In a New York Times article from August 2010, Paul Vitello describes the serious difficulties faced by many Christian ministers in the United States today.
Members of the clergy now suffer from obesity, hypertension and depression at rates higher than most Americans. In the last decade, their use of antidepressants has risen, while their life expectancy has fallen. Many would change jobs if they could. Public health experts . . . caution that there is no simple explanation of why so many members of a profession once associated with rosy-cheeked longevity have become so unhealthy and unhappy.1
During the past decade, researchers have probed various factors contributing to the poor mental and physical health of America’s professional clergy.2 Some factors commonly identified include poor pastor-church alignment, lack of resilience, lack of self-awareness, unresolved conflicts, heavy workloads, unreasonable expectations, financial pressure, and loneliness or isolation. Though no single aspect is usually decisive, the cumulative effect of these tensions and troubles frequently produces high levels of stress that force pastors to question their vocation, or cause them to leave the ministry altogether. Pastoral work often becomes “death by a thousand paper cuts.”3
Thankfully, a variety of helpful resources are now available to support and encourage pastors who are burned out, bummed out, or burdened with congregational ministry.4 One important resource for pastoral health and flourishing that is frequently overlooked in contemporary discussions, however, is the history of the pastoral office — the practices, convictions, and institutions that Christians in the past have adopted to nourish and strengthen gospel ministers. As we shall see, a historical awareness of the pastoral office can provide a broader perspective and a refreshing draught of wisdom as modern-day Christian ministers live out their vocations in ways that are pleasing to God and sustainable for a lifetime of faithful and fruitful ministry. This present essay offers a case study of the model of ministry created by John Calvin in Geneva from 1536–1564. As we’ll see, Calvin recognized the unique challenges faced by faithful gospel ministers and created practices and institutions to promote pastoral collegiality, accountability, and spiritual vitality.5
Proclamation of the Word
When John Calvin (1509–1564) first arrived in Geneva in the summer of 1536, the city republic had been Protestant for barely two months and faced an uncertain future. As Calvin later recalled, “When I first arrived in this church there was almost nothing. They were preaching and that is all. They were good at seeking out idols and burning them, but there was no Reformation. Everything was in turmoil.”6 Over the next 28 years (with a three-year hiatus from 1538–1541), Calvin emerged as the chief human architect responsible for building a new religious order in Geneva that prioritized the preaching of God’s word, the fourfold ministry (pastor, elder, deacon, professor), church discipline, and intensive pastoral care and visitation. Calvin’s vision for a church reformed in doctrine and practice was articulated in Geneva’s Ecclesiastical Ordinances (1541), in the city’s catechism and liturgy (1542), and in Calvin’s expansive biblical commentaries and sermons. For the Genevan Reformer, the faithful exposition and proclamation of God’s word was one of the marks of a true church, standing at the center of gospel ministry. As he once noted, the word is the “means of our salvation, it is all our life, it is all our riches, it is the seed whereby we are begotten as God’s children; it is the nourishment of our souls.”7
One of the first steps Calvin took upon arriving in Geneva was to restructure parish boundaries in order to give priority to the preaching of the word of God. He and his colleague Guillaume Farel consolidated nearly a dozen Catholic churches and chapels into three parish churches within the city’s walls — St. Pierre, la Madeleine, and St. Gervais — and recruited six or seven Reformed ministers to serve these three urban congregations. Calvin also consolidated Geneva’s countryside parishes and appointed around a dozen pastors to serve these rural churches.

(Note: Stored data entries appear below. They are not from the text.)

Relaxed structures: Li2NiIn

Films of Li2NiIn with (110) faces were cut to different thicknesses. Each has the bulk's composition, and bare surfaces. The in-plane lattice was held at the bulk's, and all atoms relaxed.

Li2NiIn (F-43m), relaxed in r2SCAN (VASP):
{"group": "F-43m", "cell": {"a": 6.156}, "sites": [["In", "4c", 0.25, 0.25, 0.25], ["Li", "4b", 0, 0, 0.5], ["Li", "4d", 0.25, 0.25, 0.75], ["Ni", "4a", 0, 0, 0]]}

The (110) surface of Li2NiIn (F-43m), 4.3 Å film, relaxed in r2SCAN (VASP):
8
Lattice="6.1556 0 0 0 4.3527 0 0 0 15.1638" pbc="T T F"
Li 1.723 0 6.148
Li 5.996 2.176 6.351
In 4.414 0 6.466
Ni 3.256 2.176 7.076
Ni 0.178 0 8.088
In 1.336 2.176 8.697
Li 2.918 0 8.812
Li 4.801 2.176 9.016

The (110) surface of Li2NiIn (F-43m), 4.3 Å film, relaxed in PBEsol (VASP):
8
Lattice="6.1198 0 0 0 4.3273 0 0 0 15.1638" pbc="T T F"
Li 1.711 0 6.167
Li 5.975 2.164 6.371
In 4.391 0 6.452
Ni 3.223 2.164 7.061
Ni 0.163 0 8.103
In 1.331 2.164 8.712
Li 2.915 0 8.793
Li 4.771 2.164 8.997

The (110) surface of Li2NiIn (F-43m), 6.5 Å film, relaxed in r2SCAN (VASP):
12
Lattice="6.1556 0 0 0 4.3527 0 0 0 17.3276" pbc="T T F"
Li 6.107 2.176 6.314
Li 1.669 0 6.384
In 4.527 0 6.581
Ni 3.181 2.176 6.806
Li 2.928 0 8.664
Ni 6.149 0 8.664
In 1.415 2.176 8.664
Li 4.707 2.176 8.664
Ni 3.181 2.176 10.521
In 4.527 0 10.746
Li 1.669 0 10.943
Li 6.107 2.176 11.013

The (110) surface of Li2NiIn (F-43m), 6.5 Å film, relaxed in PBEsol (VASP):
12
Lattice="6.1198 0 0 0 4.3273 0 0 0 17.3276" pbc="T T F"
Li 6.086 2.164 6.335
Li 1.654 0 6.4
In 4.501 0 6.585
Ni 3.155 2.164 6.806
Li 2.915 0 8.664
Ni 6.111 0 8.664
In 1.407 2.164 8.664
Li 4.672 2.164 8.664
Ni 3.155 2.164 10.522
In 4.501 0 10.742
Li 1.654 0 10.928
Li 6.086 2.164 10.993

The (110) surface of Li2NiIn (F-43m), 8.7 Å film, relaxed in r2SCAN (VASP):
16
Lattice="6.1556 0 0 0 4.3527 0 0 0 19.4914" pbc="T T F"
Li 6.118 2.176 6.348
Li 1.662 0 6.441
In 4.53 0 6.463
Ni 3.211 2.176 6.745
Ni 6.121 0 8.57
In 1.488 2.176 8.639
Li 3.048 0 8.693
Li 4.599 2.176 8.734
Li 1.522 0 10.757
Li 6.126 2.176 10.799
In 4.566 0 10.853
Ni 3.044 2.176 10.921
Ni 0.134 0 12.747
In 1.452 2.176 13.028
Li 3.04 0 13.144
Li 4.74 2.176 13.051

The (110) surface of Li2NiIn (F-43m), 8.7 Å film, relaxed in PBEsol (VASP):
16
Lattice="6.1198 0 0 0 4.3273 0 0 0 19.4914" pbc="T T F"
Li 1.65 0 6.427
Li 6.09 2.164 6.37
In 4.503 0 6.473
Ni 3.181 2.164 6.753
Ni 6.089 0 8.576
Li 3.025 0 8.689
In 1.481 2.164 8.657
Li 4.579 2.164 8.738
Li 1.52 0 10.754
In 4.541 0 10.834
Li 6.085 2.164 10.803
Ni 3.029 2.164 10.915
Ni 0.121 0 12.738
In 1.443 2.164 13.019
Li 3.03 0 13.122
Li 4.71 2.164 13.064

The (110) surface of Li2NiIn (F-43m), 10.8 Å film, relaxed in r2SCAN (VASP):
20
Lattice="6.1556 0 0 0 4.3527 0 0 0 21.6552" pbc="T T F"
Li 6.095 2.176 6.32
Li 1.684 0 6.4
In 4.519 0 6.501
Ni 3.217 2.176 6.772
Ni 6.148 0 8.546
In 1.478 2.176 8.629
Li 3.027 0 8.736
Li 4.641 2.176 8.746
Li 1.471 0 10.828
In 4.639 0 10.828
Li 0.025 2.176 10.828
Ni 3.04 2.176 10.828
Li 3.027 0 12.919
Li 4.641 2.176 12.909
In 1.478 2.176 13.026
Ni 6.148 0 13.109
Ni 3.217 2.176 14.883
In 4.519 0 15.154
Li 1.684 0 15.255
Li 6.095 2.176 15.335

The (110) surface of Li2NiIn (F-43m), 10.8 Å film, relaxed in PBEsol (VASP):
20
Lattice="6.1198 0 0 0 4.3273 0 0 0 21.6552" pbc="T T F"
Li 6.075 2.164 6.342
Li 1.678 0 6.405
In 4.497 0 6.527
Ni 3.19 2.164 6.787
Ni 6.116 0 8.565
In 1.468 2.164 8.649
Li 3.001 0 8.75
Li 4.61 2.164 8.757
Li 1.456 0 10.828
In 4.611 0 10.828
Li 0.016 2.164 10.828
Ni 3.023 2.164 10.828
Li 3.001 0 12.905
Li 4.61 2.164 12.898
In 1.468 2.164 13.007
Ni 6.116 0 13.09
Ni 3.19 2.164 14.868
In 4.497 0 15.128
Li 1.678 0 15.25
Li 6.075 2.164 15.313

The proclamation of God’s word stood at the center of religious life in Calvin’s Geneva. In the city, preaching services included weekday sermons at 8:00 a.m., early morning sermons at 4:00 a.m. for domestic servants, Sunday sermons at 8:00 a.m. and 3:00 p.m., and a catechetical sermon on Sundays at noon for children. By 1561, there were 33 sermons preached within Geneva’s city walls each week. Calvin and his pastoral colleagues shared the preaching load and rotated between the city’s pulpits. “The preacher was not the proprietor of a pulpit or the captain of his congregation: it was Christ who presided over his Church through the Word.”8 Even so, a disproportionate responsibility for preaching fell on Calvin and his more gifted colleagues such as Theodore Beza and Michel Cop, who regularly preached more than 150 sermons per year.
Calvin and Geneva’s ministers prioritized God’s word in other ways as well. The Genevan liturgy, written by Calvin in 1542, was filled with scriptural allusions and rich biblical language. The singing of the Huguenot Psalter was a standard feature of both public and private worship in Geneva. Children were required to attend catechism classes where they learned the Apostles’ Creed, the Ten Commandments, and the Lord’s Prayer — a basic primer for Christian faith, conduct, and worship. In 1555, the ministers, along with the church’s elders, also began conducting annual household visitations to ensure that all of Geneva’s residents had a knowledge of basic biblical doctrine as articulated in the catechism and were living in accordance with God’s word. Finally, during the sixteenth century, Geneva became a center for Protestant publishing, with the city’s presses printing no fewer than eighty editions of the French Bible as well as translations of the Scripture into English, Italian, Spanish, and Latin. For Calvin and Geneva’s ministers, reading, hearing, and obeying God’s word was essential for the life of the church and the spiritual health of God’s people.
Pastoral Collegiality and Accountability
In addition to prioritizing the proclamation of God’s word, Calvin also created pastoral institutions in Geneva to encourage the collegiality, accountability, and spiritual health of the Protestant ministers who served the city’s churches. These institutions included the Company of Pastors, the Congrégation, the Ordinary Censure, and the Consistory — four pastoral bodies that profoundly shaped religious culture in Geneva and preserved Calvin’s theological legacy for generations to come.
Company of Pastors
In the mid-1540s, Calvin began to convene the ministers of the city and countryside every Friday morning to discuss the business of the church. This institution, known as the Company of Pastors, became a fixture of religious life in Geneva thereafter. The Company, whose membership consisted of around fifteen to eighteen pastors and several professors, was responsible to monitor public worship in the city, recruit and examine new pastors, supervise theological education at the Academy, oversee the work of the deacons and public benevolence, and offer godly advice to the city magistrates. Owing to the theological stature of Calvin and several of his colleagues, the Company of Pastors soon developed a vast correspondence with Reformed churches throughout Europe, becoming a kind of hub of international Calvinism. As such, the Company served as an advisory board to foreign churches on doctrinal and practical issues, solicited financial and political support for embattled Protestants, and supplied student-pastors to foreign churches. Moreover, the Company of Pastors began in 1555 a top-secret program where it recruited and trained Reformed ministers and sent them as missionary pastors to Catholic France.